[EXERCISE REQUIREMENTS]: Using the material below, return exactly the lines between the one holding "Te 1.133 0.633 10.89" and the one holding "Zn 8.191 4.25 15.121", inclusive, and no others.

[DATA SHOWN]:
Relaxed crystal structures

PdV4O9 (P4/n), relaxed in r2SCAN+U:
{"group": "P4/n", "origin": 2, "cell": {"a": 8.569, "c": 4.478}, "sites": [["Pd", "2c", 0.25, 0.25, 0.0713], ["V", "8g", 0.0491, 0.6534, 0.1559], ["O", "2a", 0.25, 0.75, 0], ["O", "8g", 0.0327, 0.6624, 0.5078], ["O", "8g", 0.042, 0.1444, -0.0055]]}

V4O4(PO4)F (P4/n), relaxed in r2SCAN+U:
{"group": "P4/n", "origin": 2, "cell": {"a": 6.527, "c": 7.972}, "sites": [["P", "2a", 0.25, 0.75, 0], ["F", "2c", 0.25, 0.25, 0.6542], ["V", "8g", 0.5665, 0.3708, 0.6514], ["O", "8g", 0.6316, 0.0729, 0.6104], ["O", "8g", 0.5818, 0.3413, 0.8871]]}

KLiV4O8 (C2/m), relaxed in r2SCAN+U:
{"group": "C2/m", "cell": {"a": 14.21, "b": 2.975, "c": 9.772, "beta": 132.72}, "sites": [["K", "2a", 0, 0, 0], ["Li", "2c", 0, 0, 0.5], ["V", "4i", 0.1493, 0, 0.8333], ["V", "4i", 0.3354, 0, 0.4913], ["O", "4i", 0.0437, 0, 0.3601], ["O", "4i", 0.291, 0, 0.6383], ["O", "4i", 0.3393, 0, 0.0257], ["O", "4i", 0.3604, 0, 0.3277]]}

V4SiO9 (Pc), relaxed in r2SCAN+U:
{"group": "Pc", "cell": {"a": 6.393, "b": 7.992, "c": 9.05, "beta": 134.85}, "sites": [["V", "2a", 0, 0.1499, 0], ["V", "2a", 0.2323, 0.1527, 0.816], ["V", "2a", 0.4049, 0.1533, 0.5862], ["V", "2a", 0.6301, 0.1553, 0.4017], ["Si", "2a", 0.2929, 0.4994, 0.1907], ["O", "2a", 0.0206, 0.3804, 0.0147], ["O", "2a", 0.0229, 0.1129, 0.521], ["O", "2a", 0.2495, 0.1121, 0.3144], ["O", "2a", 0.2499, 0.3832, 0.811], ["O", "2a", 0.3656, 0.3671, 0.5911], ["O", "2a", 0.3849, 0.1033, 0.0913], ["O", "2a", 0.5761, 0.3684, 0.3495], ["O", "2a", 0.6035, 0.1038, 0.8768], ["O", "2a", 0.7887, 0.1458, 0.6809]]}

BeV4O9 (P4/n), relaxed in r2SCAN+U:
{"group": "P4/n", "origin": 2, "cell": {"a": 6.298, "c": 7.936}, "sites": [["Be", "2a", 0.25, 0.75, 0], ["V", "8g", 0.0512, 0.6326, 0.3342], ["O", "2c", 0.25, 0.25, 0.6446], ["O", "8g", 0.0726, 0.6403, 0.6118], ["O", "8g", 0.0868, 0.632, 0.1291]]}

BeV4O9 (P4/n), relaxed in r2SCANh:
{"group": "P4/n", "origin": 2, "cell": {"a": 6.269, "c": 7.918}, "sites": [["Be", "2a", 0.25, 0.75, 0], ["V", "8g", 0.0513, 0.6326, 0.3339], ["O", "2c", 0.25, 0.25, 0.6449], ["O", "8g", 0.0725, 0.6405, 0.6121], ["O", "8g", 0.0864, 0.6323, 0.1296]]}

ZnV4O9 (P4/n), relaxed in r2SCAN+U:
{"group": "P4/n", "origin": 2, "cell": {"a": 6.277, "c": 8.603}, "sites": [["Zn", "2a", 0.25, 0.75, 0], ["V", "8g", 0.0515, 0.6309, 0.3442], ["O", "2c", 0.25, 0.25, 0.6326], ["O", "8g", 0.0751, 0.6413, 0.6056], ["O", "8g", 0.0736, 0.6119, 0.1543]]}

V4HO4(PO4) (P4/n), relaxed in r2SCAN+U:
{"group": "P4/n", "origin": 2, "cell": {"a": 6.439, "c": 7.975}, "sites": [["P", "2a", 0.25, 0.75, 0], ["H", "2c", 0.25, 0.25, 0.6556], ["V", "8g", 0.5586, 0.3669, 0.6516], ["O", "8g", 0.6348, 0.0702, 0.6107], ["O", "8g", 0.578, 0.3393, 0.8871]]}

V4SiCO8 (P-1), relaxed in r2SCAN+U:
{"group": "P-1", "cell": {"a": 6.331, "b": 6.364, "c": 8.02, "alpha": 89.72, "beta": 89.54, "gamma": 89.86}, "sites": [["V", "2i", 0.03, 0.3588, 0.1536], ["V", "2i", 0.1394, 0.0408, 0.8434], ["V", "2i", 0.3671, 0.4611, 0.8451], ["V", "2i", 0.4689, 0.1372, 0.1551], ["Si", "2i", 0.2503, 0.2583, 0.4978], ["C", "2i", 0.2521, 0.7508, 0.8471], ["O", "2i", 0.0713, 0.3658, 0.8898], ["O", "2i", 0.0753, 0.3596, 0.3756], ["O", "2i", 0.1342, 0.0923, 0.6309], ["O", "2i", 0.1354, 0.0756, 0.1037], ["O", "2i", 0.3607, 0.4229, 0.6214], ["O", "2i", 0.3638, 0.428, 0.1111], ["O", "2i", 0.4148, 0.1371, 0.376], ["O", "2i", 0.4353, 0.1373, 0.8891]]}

* * *

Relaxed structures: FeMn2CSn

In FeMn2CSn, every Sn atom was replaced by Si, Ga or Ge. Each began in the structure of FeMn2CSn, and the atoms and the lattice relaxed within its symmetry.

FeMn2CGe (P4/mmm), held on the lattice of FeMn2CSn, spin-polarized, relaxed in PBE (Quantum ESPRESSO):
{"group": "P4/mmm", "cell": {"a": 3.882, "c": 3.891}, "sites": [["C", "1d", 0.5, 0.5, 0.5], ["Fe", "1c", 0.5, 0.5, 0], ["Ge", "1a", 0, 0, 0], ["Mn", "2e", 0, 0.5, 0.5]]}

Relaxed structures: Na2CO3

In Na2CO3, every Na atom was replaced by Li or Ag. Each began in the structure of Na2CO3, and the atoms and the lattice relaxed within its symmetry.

--

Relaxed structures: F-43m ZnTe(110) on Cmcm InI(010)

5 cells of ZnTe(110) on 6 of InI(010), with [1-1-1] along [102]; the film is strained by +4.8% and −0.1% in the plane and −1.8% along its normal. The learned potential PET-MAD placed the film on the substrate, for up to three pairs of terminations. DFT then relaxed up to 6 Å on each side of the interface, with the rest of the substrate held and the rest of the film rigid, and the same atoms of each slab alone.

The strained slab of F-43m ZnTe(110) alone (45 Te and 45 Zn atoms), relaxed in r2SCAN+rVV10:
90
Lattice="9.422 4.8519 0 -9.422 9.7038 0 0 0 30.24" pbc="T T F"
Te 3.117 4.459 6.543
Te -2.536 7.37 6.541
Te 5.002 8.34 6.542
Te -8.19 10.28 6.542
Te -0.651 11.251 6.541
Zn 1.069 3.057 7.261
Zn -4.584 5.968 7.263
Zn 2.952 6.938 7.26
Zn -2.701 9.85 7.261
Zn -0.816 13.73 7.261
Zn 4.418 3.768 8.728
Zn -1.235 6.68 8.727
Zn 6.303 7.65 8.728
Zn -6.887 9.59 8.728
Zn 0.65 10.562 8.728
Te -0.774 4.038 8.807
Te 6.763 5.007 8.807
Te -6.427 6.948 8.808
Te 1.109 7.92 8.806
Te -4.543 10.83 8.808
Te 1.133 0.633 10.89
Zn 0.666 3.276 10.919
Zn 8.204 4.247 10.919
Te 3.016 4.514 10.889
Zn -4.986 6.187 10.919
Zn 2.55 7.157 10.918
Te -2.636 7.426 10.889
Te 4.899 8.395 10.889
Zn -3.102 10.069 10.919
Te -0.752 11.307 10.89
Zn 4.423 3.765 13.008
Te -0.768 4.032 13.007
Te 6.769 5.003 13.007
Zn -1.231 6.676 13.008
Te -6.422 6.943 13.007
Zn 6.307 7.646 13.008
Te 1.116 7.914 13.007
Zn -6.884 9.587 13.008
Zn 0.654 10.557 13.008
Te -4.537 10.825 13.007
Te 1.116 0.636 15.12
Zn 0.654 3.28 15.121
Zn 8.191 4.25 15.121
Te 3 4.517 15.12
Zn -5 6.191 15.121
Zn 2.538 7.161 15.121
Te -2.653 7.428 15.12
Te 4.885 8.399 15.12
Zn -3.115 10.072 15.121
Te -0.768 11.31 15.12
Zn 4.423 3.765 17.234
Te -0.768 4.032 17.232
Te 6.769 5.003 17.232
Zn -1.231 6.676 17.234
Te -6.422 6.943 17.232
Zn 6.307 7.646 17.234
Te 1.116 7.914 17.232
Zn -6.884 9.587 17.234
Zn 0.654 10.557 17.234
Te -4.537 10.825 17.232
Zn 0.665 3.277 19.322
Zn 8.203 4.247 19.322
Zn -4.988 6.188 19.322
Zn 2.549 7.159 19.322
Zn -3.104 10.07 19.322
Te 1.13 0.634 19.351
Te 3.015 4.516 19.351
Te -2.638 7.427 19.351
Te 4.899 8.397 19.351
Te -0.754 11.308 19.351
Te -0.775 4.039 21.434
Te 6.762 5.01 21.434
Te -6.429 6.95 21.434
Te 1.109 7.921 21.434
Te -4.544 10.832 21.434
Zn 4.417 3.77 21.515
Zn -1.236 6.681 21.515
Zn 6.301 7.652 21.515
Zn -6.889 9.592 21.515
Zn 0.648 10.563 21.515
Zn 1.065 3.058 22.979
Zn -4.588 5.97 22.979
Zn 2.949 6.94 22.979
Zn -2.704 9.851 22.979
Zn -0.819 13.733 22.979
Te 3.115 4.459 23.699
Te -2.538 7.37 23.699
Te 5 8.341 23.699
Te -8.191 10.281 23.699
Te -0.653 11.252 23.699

[RESPONSE TO THE TASK]:
Te 1.133 0.633 10.89
Zn 0.666 3.276 10.919
Zn 8.204 4.247 10.919
Te 3.016 4.514 10.889
Zn -4.986 6.187 10.919
Zn 2.55 7.157 10.918
Te -2.636 7.426 10.889
Te 4.899 8.395 10.889
Zn -3.102 10.069 10.919
Te -0.752 11.307 10.89
Zn 4.423 3.765 13.008
Te -0.768 4.032 13.007
Te 6.769 5.003 13.007
Zn -1.231 6.676 13.008
Te -6.422 6.943 13.007
Zn 6.307 7.646 13.008
Te 1.116 7.914 13.007
Zn -6.884 9.587 13.008
Zn 0.654 10.557 13.008
Te -4.537 10.825 13.007
Te 1.116 0.636 15.12
Zn 0.654 3.28 15.121
Zn 8.191 4.25 15.121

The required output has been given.